Why chase a love that isn’t chasing you?

Why chase a love that isn’t chasing you?

Why do people insist on chasing someone who does not want to be caught? I’ve done it, and I’m sure we all have at one point in our lives–or know of someone who has. Why people, why? I will admit, there is something extremely seductive about a man who–after I call him and he does not answer–never calls me back. In fact, having to call him more than once gives me some sort of rush. I become anxious, like an addict. When I finally hear his voice, I am numb, almost a corps. Why? Why do I feel I need him, when he doesn’t feel HE NEEDS ME?

The answer to this is simple: as my friend puts it, people want what they can’t have.

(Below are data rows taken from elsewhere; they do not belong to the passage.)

[DFT (r2SCAN)] Au2GaSb (R3m): formation energy = -0.07 eV atom⁻¹
[DFT (r2SCAN)] C6GeSi5 (P3m1, #156): formation energy = -0.23 eV atom⁻¹
[r2SCAN+rVV10] 1T-MnSe2: formation energy = -0.70 eV atom⁻¹ [experimental value: MnSe2 (Pa-3): formation enthalpy = -40 kcal/mol, or -0.578 eV/atom]
[hybrid DFT (HSE06)] trigonal LiNbO3: formation energy = -2.66 eV atom⁻¹ [experimental value: formation enthalpy = -1342 kJ/mol (rhombohedral, powder, 298 K, oxide melt solution calorimetry with thermochemical cycle)]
Calculated properties

BaV2O6·H2O in P212121 was studied in vdW-DF3-opt2, where its E_form equals -2.37 eV atom⁻¹.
Simulation summary

r²SCAN gives CaLaNS (R3m) a mean Ca Bader volume of 13.2 Å³, a mean La Bader volume of 20.5 Å³, a mean N Bader volume of 19.9 Å³ and a mean S Bader volume of 29.4 Å³.

r²SCAN gives Hf₃RuIr₂ (Cmmm) a mean Hf Bader volume of 12.5 Å³, a mean Ru Bader volume of 20.5 Å³ and a mean Ir Bader volume of 22.7 Å³.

She is a psychology major. Perhaps this gives me reason to believe her–assuming she is speaking from experience.

This desire to want what we cannot have dates back to what I call the whining years, the cry baby years, the, it’s my toy and you can’t play with it even though I am NOT playing with it myself years. I think we’re greedy people by nature–from the gigantic meals we order through the drive-thru window to the gigantic pay checks we desire.

But what does this have to do with love? Just as we did in the toddler days, when we’d see someone else with a toy–the new GI Joe or Barbie–we may not have placed that on the top of our birthday or Christmas wish list, but the fact that someone else has it, makes us want it too. Perhaps I am not making sense, which is very likely, but my point is this: we need to let go. As hard as it may seem to NOT call him (or her) for the eleventh time, we have to stop. I’m all about progress being a slow process; so maybe today you call them eleven times, tomorrow ten, and the next day nine…etc., whatever it takes for you to stop chasing love when it isn’t chasing you.